Implementation of the road toll started on January 8, 2022, and according to Allan Ssempebwa, a communications officer at UNRA, the Shs2.5 billion collected within one month surpassed their expectations.
“We are happy that motorists are using the expressway and that the actual daily passages have so far surpassed our projections which at the time were made before toll fees were arrived at,” he said on Friday, 11 February 2022.
“We hope that the numbers grow even higher because we will use the toll collections to repay the loan for constructing the road and also for its operations and maintenance,” Mr Ssempebwa added.
He explains that an average 20,000 passages are made daily through the three toll gates on the expressway, up from the projected daily average of 13,000 passages.
Ssempebwa now says the authority is working round the clock with French firm Egis to install streetlights on the road.
“We want to ensure road user satisfaction on the expressway so on top of security patrols, free towing services, we are going to address the issue of darkness along the road by installing streetlights latest April this year,” he said.

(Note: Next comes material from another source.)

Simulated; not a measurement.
{"material": "amorphous SiO₂/largely crystalline HfO₂ with an oxide layer of 75% Ca and 25% Na", "family": "dipole layers between amorphous silica and largely crystalline hafnia", "design": {"dopant": "Ca", "codopant": "Na", "share": 25}, "added_cations_1e14_per_cm2": {"Ca": 5.44, "Na": 1.81}, "method": "Learned potentials made this structure. NEP89 quenched the two films, and PET-MAD relaxed them, and then, with every mass set to 25 u, melted the middle of the stack at 5000 K, held it at 3200 K for 4.5 ps, cooled it to 1400 K in 9 ps and then to 100 K, and relaxed it. r²SCAN at 500 eV (PAW, Γ point, dipole correction) then relaxed it for up to 12 steps, towards 0.12 eV/Å. Atoms tagged 0 stayed where the potentials put them, and those tagged 2 moved as one body. The undoped stacks' and crystalline oxides' values were calculated beforehand in the DFT code, with the same PAW files. A threshold shift is the vacuum step of a blank, which is the same stack with a layer of HfO₂, less this stack's.", "check_against_measurements": "This method missed its check: for six elements, differences between mean shifts were 0.32 V off, where 0.25 was allowed and predicting no change gives 0.44. That supports a large change's direction, and not its size. The other quantities are unchecked. No measured shift was compared for Ca. No measured shift was compared for Na.", "limits": "There is no silicon channel, gate metal or fixed charge, and the layer was put at the interface by hand. The potentials have no explicit long-range electrostatics. PET-MAD's energies favour large dipoles more than r²SCAN's do, so it probably exaggerates differences between layers. The slab's free faces can set its gap. The melt's height is fixed by an assumed volume for each oxide, which the added thickness mostly repeats.", "note": "This is one small glass. Its step scatters from glass to glass by 0.6 to 1.2 V, depending on the layer, so only the mean of many is a prediction. A state's shares are as the DFT code divides it among the atoms, and another division would give other shares.", "zero_of_the_shifts": "The blank only adds HfO₂ to HfO₂, which should shift nothing, yet its vacuum step lies 0.26 ± 0.05 V from that of the stack with no layer, for an unknown cause. So the zero of these shifts is unsure by about that much, and those from the blank were mostly more negative than the measured ones.", "threshold_shift_of_all_cells_V": {"mean": -1.138, "standard_error": 0.086, "cells": 128, "mean_from_the_stack_with_no_layer": -0.874}, "r2SCAN": {"vacuum_step_hafnia_less_silica_eV": -0.763, "slab_gap_eV": 3.985, "highest_filled_state_shares": {"Si": 0.0, "O": 0.95, "Hf": 0.04, "Ca": 0.01, "Na": 0.0}, "lowest_empty_state_shares": {"Si": 0.02, "O": 0.46, "Hf": 0.4, "Ca": 0.11, "Na": 0.01}, "threshold_shift_V": -0.863, "largest_force_left_eV_per_angstrom": 0.093, "dopants": {"Ca": {"effective_coordination_number": 4.75, "oxygen_bond_angstrom": 2.345, "share_of_its_oxygens_on_Si": 0.46, "share_of_its_oxygens_on_Hf": 0.67}, "Na": {"effective_coordination_number": 3.94, "oxygen_bond_angstrom": 2.471, "share_of_its_oxygens_on_Si": 0.5, "share_of_its_oxygens_on_Hf": 0.5}}, "Si_O_Si_bridges": 44, "oxygens_on_one_Si": 9, "O_O_bonds": 0}, "structure_from_the_learned_potentials": {"cell_angstrom": [10.5, 10.5, 28.0], "elements": "Si Si O O Si O O Si O Si Si Si O O O O Si Si O O O O Si O O O O O Si O Si O O O O O Si O Si O Si O O O O O O O O O Si O Si Si Si Si O Si O O O O O Si Si O O O O O O Si O O O O O O Hf O O O O O Hf O O Hf O Hf O O Hf O O O Hf Hf O Hf Hf O O Hf O O O O Hf Hf O Hf Hf Hf O O O O Hf O O O O O O O Hf O Hf Hf O O Hf O O O O Hf Hf Hf O Hf O O O O O Ca O Na Ca O Ca O Ca Ca Ca O Na", "tags": "100111101110010111010010101001011010100111000111111010001110000100111010112212212112222221111121121222211212222121211112221111112122212121211122111111111111111", "positions_angstrom": [[8.124, 6.281, 13.811], [10.06, 7.42, 6.165], [2.42, 7.739, 7.304], [3.574, 8.23, 9.688], [3.753, 3.276, 13.357], [0.647, 3.524, 9.292], [6.345, 4.516, 10.578], [6.4, 3.985, 6.712], [5.57, 9.604, 10.137], [2.883, 0.585, 11.818], [8.271, 0.703, 12.078], [7.18, 6.887, 5.859], [9.618, 8.591, 7.217], [3.606, 9.601, 11.868], [2.889, 2.609, 8.228], [0.764, 9.518, 9.816], [10.349, 4.226, 10.488], [7.584, 4.666, 9.483], [6.654, 5.325, 5.769], [10.379, 5.903, 10.489], [2.307, 5.9, 5.508], [6.117, 7.909, 5.128], [4.84, 5.161, 10.946], [0.992, 3.598, 6.702], [3.981, 4.364, 9.867], [8.722, 7.001, 5.299], [9.16, 8.266, 10.734], [6.251, 1.048, 8.275], [8.091, 9.01, 7.582], [4.745, 6.737, 11.059], [3.432, 8.661, 8.154], [2.39, 0.992, 10.324], [0.359, 3.951, 11.962], [0.709, 1.144, 8.149], [4.436, 4.488, 12.371], [4.889, 4.062, 7.281], [8.972, 6.701, 10.751], [2.571, 5.163, 7.982], [4.986, 8.916, 5.753], [0.615, 8.403, 12.331], [1.643, 0.186, 9.122], [9.696, 0.171, 11.532], [0.806, 8.001, 5.261], [0.138, 6.085, 6.926], [6.625, 2.439, 6.13], [7.721, 10.028, 13.058], [7.239, 1.001, 10.826], [7.177, 5.076, 14.236], [8.765, 3.826, 10.215], [7.947, 6.241, 9.599], [4.634, 8.518, 10.983], [2.778, 10.134, 8.146], [10.389, 9.24, 11.142], [1.266, 2.675, 8.036], [3.678, 4.028, 8.348], [6.469, 0.862, 6.651], [5.723, 8.362, 12.361], [6.559, 9.028, 13.54], [8.48, 1.998, 13.0], [7.447, 4.266, 7.911], [7.717, 10.283, 6.594], [4.834, 8.659, 7.36], [3.55, 8.438, 5.067], [6.683, 0.09, 9.563], [1.484, 5.181, 6.756], [7.299, 7.582, 7.344], [5.005, 3.087, 14.347], [7.889, 9.646, 9.037], [1.541, 0.383, 12.692], [5.354, 0.035, 5.726], [7.457, 7.767, 14.303], [2.321, 7.546, 5.689], [7.945, 9.138, 17.013], [2.612, 7.604, 19.156], [3.8, 4.156, 22.882], [6.245, 7.65, 22.93], [5.098, 9.034, 17.094], [6.565, 5.899, 21.118], [7.682, 0.651, 21.398], [10.345, 4.596, 18.06], [3.844, 5.895, 20.922], [0.189, 9.117, 15.458], [2.59, 0.564, 19.369], [9.099, 9.398, 20.921], [7.683, 4.15, 21.404], [9.053, 7.651, 22.879], [3.799, 0.651, 22.873], [2.434, 7.648, 21.4], [6.24, 0.646, 22.923], [1.371, 0.755, 16.891], [5.128, 7.654, 19.236], [8.075, 4.171, 19.303], [9.008, 9.49, 18.785], [7.875, 7.672, 19.284], [9.047, 0.653, 22.874], [5.603, 9.674, 14.618], [1.604, 9.231, 14.0], [10.347, 5.898, 22.507], [4.957, 0.662, 18.563], [2.434, 4.15, 21.404], [5.098, 9.396, 22.501], [6.564, 2.401, 21.116], [1.319, 9.399, 21.12], [3.454, 2.327, 18.748], [10.314, 0.288, 18.171], [6.244, 4.146, 22.933], [8.439, 2.408, 17.387], [9.092, 2.404, 20.922], [5.096, 5.897, 22.509], [2.43, 0.65, 21.402], [3.843, 2.406, 20.923], [9.006, 5.869, 18.715], [7.685, 7.648, 21.403], [6.582, 1.825, 18.146], [1.315, 5.898, 21.113], [7.775, 0.522, 19.288], [1.214, 2.428, 18.103], [2.853, 4.191, 19.324], [9.77, 2.756, 18.729], [9.051, 4.156, 22.879], [3.847, 9.396, 20.917], [1.314, 2.399, 21.112], [2.917, 10.425, 14.878], [10.102, 7.694, 17.821], [3.226, 1.821, 16.758], [5.306, 6.045, 17.208], [4.537, 0.193, 16.043], [7.999, 6.361, 16.994], [10.346, 9.398, 22.509], [3.798, 5.929, 18.687], [0.995, 7.646, 22.929], [0.99, 0.65, 22.931], [5.096, 2.399, 22.508], [5.26, 3.315, 18.239], [0.994, 4.146, 22.93], [0.433, 1.749, 15.492], [3.803, 7.649, 22.872], [3.866, 9.36, 18.841], [10.345, 2.399, 22.506], [9.16, 7.877, 16.034], [2.673, 5.694, 17.081], [6.375, 7.631, 17.727], [6.57, 9.397, 21.11], [9.093, 5.901, 20.921], [2.657, 9.635, 17.234], [2.245, 7.415, 14.36], [6.188, 1.429, 16.274], [5.953, 4.173, 16.097], [3.658, 1.91, 12.403], [4.445, 7.188, 14.298], [0.456, 2.227, 13.321], [9.585, 6.406, 14.554], [1.624, 3.884, 16.345], [8.406, 6.227, 12.212], [0.994, 6.034, 12.989], [1.737, 7.633, 16.911], [6.744, 3.435, 12.76], [2.35, 3.784, 13.979], [8.478, 1.193, 15.446]]}, "structure_after_r2SCAN": {"cell_angstrom": [10.5, 10.5, 28.0], "elements": "Si Si O O Si O O Si O Si Si Si O O O O Si Si O O O O Si O O O O O Si O Si O O O O O Si O Si O Si O O O O O O O O O Si O Si Si Si Si O Si O O O O O Si Si O O O O O O Si O O O O O O Hf O O O O O Hf O O Hf O Hf O O Hf O O O Hf Hf O Hf Hf O O Hf O O O O Hf Hf O Hf Hf Hf O O O O Hf O O O O O O O Hf O Hf Hf O O Hf O O O O Hf Hf Hf O Hf O O O O O Ca O Na Ca O Ca O Ca Ca Ca O Na", "tags": "100111101110010111010010101001011010100111000111111010001110000100111010112212212112222221111121121222211212222121211112221111112122212121211122111111111111111", "positions_angstrom": [[8.282, 6.083, 13.654], [10.06, 7.42, 6.165], [2.42, 7.739, 7.304], [3.676, 8.091, 9.634], [4.007, 3.018, 13.304], [0.636, 3.49, 9.286], [6.354, 4.598, 10.502], [6.4, 3.985, 6.712], [5.371, 9.776, 10.052], [3.004, 0.465, 11.782], [8.399, 0.57, 12.073], [7.18, 6.887, 5.859], [9.618, 8.591, 7.217], [3.641, 9.414, 11.898], [2.889, 2.609, 8.228], [0.811, 9.437, 9.738], [10.352, 4.158, 10.501], [7.616, 4.682, 9.458], [6.654, 5.325, 5.769], [10.462, 5.828, 10.458], [2.307, 5.9, 5.508], [6.117, 7.909, 5.128], [4.841, 5.119, 10.975], [0.992, 3.598, 6.702], [3.967, 4.366, 9.872], [8.722, 7.001, 5.299], [9.233, 8.204, 10.716], [6.251, 1.048, 8.275], [8.091, 9.01, 7.582], [4.579, 6.658, 11.291], [3.432, 8.661, 8.154], [2.421, 0.906, 10.328], [0.4, 3.85, 11.951], [0.709, 1.144, 8.149], [4.586, 4.325, 12.368], [4.889, 4.062, 7.281], [9.055, 6.642, 10.674], [2.571, 5.163, 7.982], [4.986, 8.916, 5.753], [0.778, 8.291, 12.225], [1.636, 0.171, 9.111], [9.825, 0.082, 11.488], [0.806, 8.001, 5.261], [0.138, 6.085, 6.926], [6.625, 2.439, 6.13], [7.915, 9.878, 13.073], [7.309, 0.903, 10.863], [7.414, 4.834, 14.116], [8.75, 3.798, 10.234], [8.076, 6.226, 9.471], [4.696, 8.474, 10.924], [2.778, 10.134, 8.146], [10.492, 9.145, 11.098], [1.266, 2.675, 8.036], [3.678, 4.028, 8.348], [6.469, 0.862, 6.651], [6.088, 8.338, 11.918], [6.743, 8.78, 13.313], [8.646, 1.862, 12.98], [7.447, 4.266, 7.911], [7.717, 10.283, 6.594], [4.834, 8.659, 7.36], [3.55, 8.438, 5.067], [6.65, 0.087, 9.57], [1.484, 5.181, 6.756], [7.299, 7.582, 7.344], [5.308, 2.833, 14.217], [7.814, 9.577, 9.054], [1.711, 0.286, 12.714], [5.354, 0.035, 5.726], [7.533, 7.503, 14.074], [2.321, 7.546, 5.689], [8.47, 8.694, 16.888], [3.16, 7.118, 19.006], [4.392, 3.652, 22.738], [6.837, 7.146, 22.786], [5.619, 8.493, 16.889], [7.157, 5.394, 20.974], [8.274, 0.146, 21.254], [10.852, 4.092, 17.805], [4.436, 5.391, 20.778], [0.657, 8.813, 15.355], [3.149, 0.047, 19.242], [9.691, 8.894, 20.777], [8.274, 3.646, 21.26], [9.645, 7.147, 22.735], [4.391, 0.147, 22.729], [3.025, 7.144, 21.256], [6.832, 0.142, 22.779], [1.838, 0.326, 16.657], [5.692, 7.191, 19.109], [8.669, 3.683, 19.151], [9.568, 9.02, 18.667], [8.451, 7.176, 19.132], [9.638, 0.148, 22.73], [5.629, 9.3, 14.3], [1.988, 8.976, 13.821], [10.939, 5.394, 22.363], [5.458, 0.117, 18.347], [3.026, 3.646, 21.26], [5.69, 8.892, 22.357], [7.156, 1.896, 20.972], [1.911, 8.895, 20.976], [3.963, 1.822, 18.613], [10.804, -0.157, 17.994], [6.836, 3.641, 22.789], [8.882, 1.921, 17.197], [9.684, 1.9, 20.778], [5.688, 5.393, 22.365], [3.022, 0.146, 21.258], [4.435, 1.902, 20.779], [9.557, 5.368, 18.545], [8.277, 7.144, 21.259], [7.074, 1.263, 17.944], [1.906, 5.394, 20.968], [8.319, 0.033, 19.137], [1.734, 1.928, 18.007], [3.403, 3.709, 19.154], [10.257, 2.235, 18.519], [9.643, 3.652, 22.735], [4.438, 8.892, 20.773], [1.905, 1.895, 20.968], [3.145, 10.18, 14.854], [10.689, 7.246, 17.653], [3.713, 1.404, 16.625], [5.926, 5.476, 17.193], [4.911, -0.288, 15.942], [8.575, 5.92, 16.823], [10.938, 8.894, 22.365], [4.352, 5.444, 18.547], [1.587, 7.142, 22.785], [1.581, 0.146, 22.787], [5.687, 1.895, 22.364], [5.802, 2.762, 18.103], [1.586, 3.642, 22.786], [0.799, 1.441, 15.445], [4.394, 7.145, 22.728], [4.405, 8.848, 18.7], [10.936, 1.895, 22.362], [9.696, 7.486, 15.938], [3.274, 5.286, 16.898], [6.907, 7.142, 17.586], [7.161, 8.893, 20.966], [9.684, 5.396, 20.777], [3.217, 9.198, 17.082], [2.58, 7.121, 14.123], [6.615, 0.894, 16.07], [6.454, 3.672, 15.971], [3.934, 1.711, 12.276], [4.707, 6.421, 13.887], [0.611, 2.115, 13.338], [9.8, 6.236, 14.259], [2.136, 3.46, 16.308], [8.411, 6.05, 12.04], [1.193, 5.907, 12.776], [2.321, 7.215, 16.706], [6.959, 3.288, 12.557], [2.591, 3.444, 13.926], [8.87, 0.665, 15.298]]}, "run_times": ["melt and quench of 2 cells with the learned potential PET-MAD, 64 runs (159 atoms): 2,047 to 5,089 s each on 4 vCPUs (AMD EPYC, Intel Xeon).", "r²SCAN relaxation, 128 runs (159 atoms): 94 to 1,174 s each on 16 vCPUs (AMD EPYC, Intel Xeon).", "HSE06 single point, 4 runs (159 atoms): 416 to 817 s each on 16 vCPUs (AMD EPYC, Intel Xeon)."]}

Egis has been contracted to maintain the road and collect the road toll for five years ending 2026.
Motorists pay between Shs 3,000 and shs18,000 per trip or pay discounted rates for weekly and monthly trips at the toll gates in Mpala, Busega and Kajjansi.
Uganda has to repay the 350 million US Dollar loan used to construct the 51.4 kilo metre expressway. This includes the 25km toll way section from Busega through Kajjansi to Mpala and 1.2 Km along Munyonyo Spur Road.
The government acquired the loan from the Exim Bank of China in May 2011, to finance construction of Entebbe Expressway.
According to the loan agreement, the loan repayment schedule runs from July 21, 2019, to January 21, 2032. In the 13-year repayment period, the government plans to pay 26.8 million US Dollars, about shillings 95 billion, a year. It means the government should collect at least shillings 7.8 billion per month.
However, Ssempebwa says the toll collections are deposited to the Consolidated Fund and it is the government to make arrangements on the lpan repayment and portion for road maintenance and operations.
The government has been repaying the loan since 2019 without the toll collections due to delays in the enactment of an enabling law for tolling the road.
Initially, the government had planned to repay the loan through revenues from the road toll on the Expressway upon its completion.
However, the road toll system had not been implemented and the road was opened to traffic in June 2018. Now, with the legal framework in place, the Ministry of Works and Transport says that tolling roads will be a source of revenue generation to curb borrowing for infrastructural projects.